Remember that record pile of cash that U.S. companies have amassed over the past year? It’s finally being put to use:
For months, companies have been sitting on the sidelines with record piles of cash, too nervous to spend. Now they’re starting to deploy some of that money — not on hiring workers or building factories, but to prop up their share prices.
Sitting on these unprecedented levels of cash, U.S. companies are buying back their own stock in droves. So far this year, firms have announced they will purchase $273 billion of their own shares, more than five times as much compared with this time last year, according to Birinyi Associates.
….Some companies are buying back shares partly because they don’t want to invest in developing new products or services while consumer demand remains weak, analysts said. “They don’t know what they want to do with all the cash they’re sitting on,” said Zachary Karabell, president of RiverTwice Research.

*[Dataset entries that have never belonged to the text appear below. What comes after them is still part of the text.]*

DFT results

Q: What does harmonic transition-state theory on r2SCAN+rVV10//rev-vdW-DF2 give for bond scission in Mo(HCl)NCl2* to give MoNCl2* and HCl* on a β-Mo2N(001) slab terminated by Mo and N atoms (remark: the same calculation in rev-vdW-DF2 missed its lab check on barriers; a bond is so stretched that an adsorbate may be little more than its pieces)?
A: The log10 of the forward rate constant in s⁻¹ (200 °C) is 11.4, the log10 of the forward rate constant in s⁻¹ (300 °C) is 11.7 and the log10 of the forward rate constant in s⁻¹ (400 °C) is 11.8.

Task: estimate the harmonic transition-state theory on r2SCAN+rVV10//rev-vdW-DF2 result for the dissociation of adsorbed BO into adsorbed B and O on Al/Ir-terminated IrAl(110) (remark: the same calculation in rev-vdW-DF2 missed its lab check on barriers).
Answer: log10 of the forward rate constant in s⁻¹ (200 °C) -6.5, log10 of the forward rate constant in s⁻¹ (300 °C) -3.1, log10 of the forward rate constant in s⁻¹ (400 °C) -0.8 and log10 of the backward rate constant in s⁻¹ (300 °C, per site at unit coverages) 4.7

Task: estimate the harmonic transition-state theory on rev-vdW-DF2 result for BO* dissociation to B* and O* on the Ir(211) surface (remark: this method missed its lab check on barriers; the barrier may be too low, as DFT didn't follow the whole path).
Answer: log10 of the forward rate constant in s⁻¹ (200 °C) -3.6, log10 of the forward rate constant in s⁻¹ (300 °C) -0.8, log10 of the forward rate constant in s⁻¹ (400 °C) 1.2 and log10 of the backward rate constant in s⁻¹ (300 °C, per site at unit coverages) 1.3

Task: estimate the harmonic transition-state theory on optB88-vdW//rev-vdW-DF2 result for the loss of one O atom from adsorbed MoOCl4 to the Mo(110) surface, leaving MoCl4* and O*, at a NH precoverage of 5.3 per nm² (slab area 1.12 × 10⁻¹⁴ cm² per cell) (remark: the same calculation in rev-vdW-DF2 missed its lab check on clean surfaces' barriers; the layer rearranges into a higher form than its reference, and a lower one may exist; a pose with a barely broken bond is lower; an adsorbed state may be short-lived; it may split as it lands; may be too fast, as any rise to the separated fragments isn't counted).
Answer: log10 of the forward rate constant in s⁻¹ (200 °C) 10.8, log10 of the forward rate constant in s⁻¹ (300 °C) 11.1 and log10 of the forward rate constant in s⁻¹ (400 °C) 11.3

Task: estimate the harmonic transition-state theory on r2SCAN+rVV10//rev-vdW-DF2 result for AlClI2(ads) → AlClI(ads) + I(ads) on Al3Sc(111) with mixed Al/Sc termination (remark: the same calculation in rev-vdW-DF2 missed its lab check on barriers).
Answer: log10 of the forward rate constant in s⁻¹ (200 °C) 11.9, log10 of the forward rate constant in s⁻¹ (300 °C) 12.1, log10 of the forward rate constant in s⁻¹ (400 °C) 12.2, log10 of the backward rate constant in s⁻¹ (300 °C, per site at unit coverages) 10.3 and log10 of the reaction probability per collision from the gas (300 °C) 0.0

Task: estimate the harmonic transition-state theory on RPBE//rev-vdW-DF2 result for the reaction SiI3* → SiI2* + I* on Si-terminated IrSi(011) (axes b < a < c) (remark: the saddle has no imaginary mode on a rigid slab).
Answer: log10 of the forward rate constant in s⁻¹ (200 °C) 12.3, log10 of the forward rate constant in s⁻¹ (300 °C) 12.3, log10 of the forward rate constant in s⁻¹ (400 °C) 12.3 and log10 of the backward rate constant in s⁻¹ (300 °C, per site at unit coverages) 5.0

Q: What does harmonic transition-state theory on optB88-vdW//rev-vdW-DF2 give for the reaction CHCHCHCHCHC* → CHCHCCHCHC* + H* on Si-terminated C49-TiSi2(021) (axes a < c < b) (remark: the same calculation in rev-vdW-DF2 missed its lab check on barriers; the barrier may be far too high, as the path may not begin at the reactant's lowest pose)?
A: The log10 of the forward rate constant in s⁻¹ (200 °C) is 7.0, the log10 of the forward rate constant in s⁻¹ (300 °C) is 8.1 and the log10 of the forward rate constant in s⁻¹ (400 °C) is 8.9.

Task: estimate the harmonic transition-state theory on optB88-vdW//rev-vdW-DF2 result for the reaction CCHCH2CCCHCHC* → CCH2CHC* + CCHCHC* on Rh(211) (remark: the same calculation in rev-vdW-DF2 missed its lab check on barriers).
Answer: log10 of the forward rate constant in s⁻¹ (200 °C) -4.6, log10 of the forward rate constant in s⁻¹ (300 °C) -1.5, log10 of the forward rate constant in s⁻¹ (400 °C) 0.7 and log10 of the backward rate constant in s⁻¹ (300 °C, per site at unit coverages) -1.8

I’ve always hated companies that do share buybacks. I know all the arguments in favor of it, but as far as I’m concerned it’s nothing more than a desperate effort to curry favor with shareholders and meet short-term bonus targets, carried out by a management team that has no idea how to grow their business. And if they don’t know how to grow their business, they should just announce that they’ve decided to adopt the corporate model of a regulated utility and start paying out regular, steadily growing dividends.
End of rant. Aside from all that, though, this particular news tells us once again that the most likely cause of slow economic growth right now isn’t structural, it’s cyclical. People aren’t buying stuff, and because of that businesses aren’t investing in growth. Increase demand, and they’ll start up again.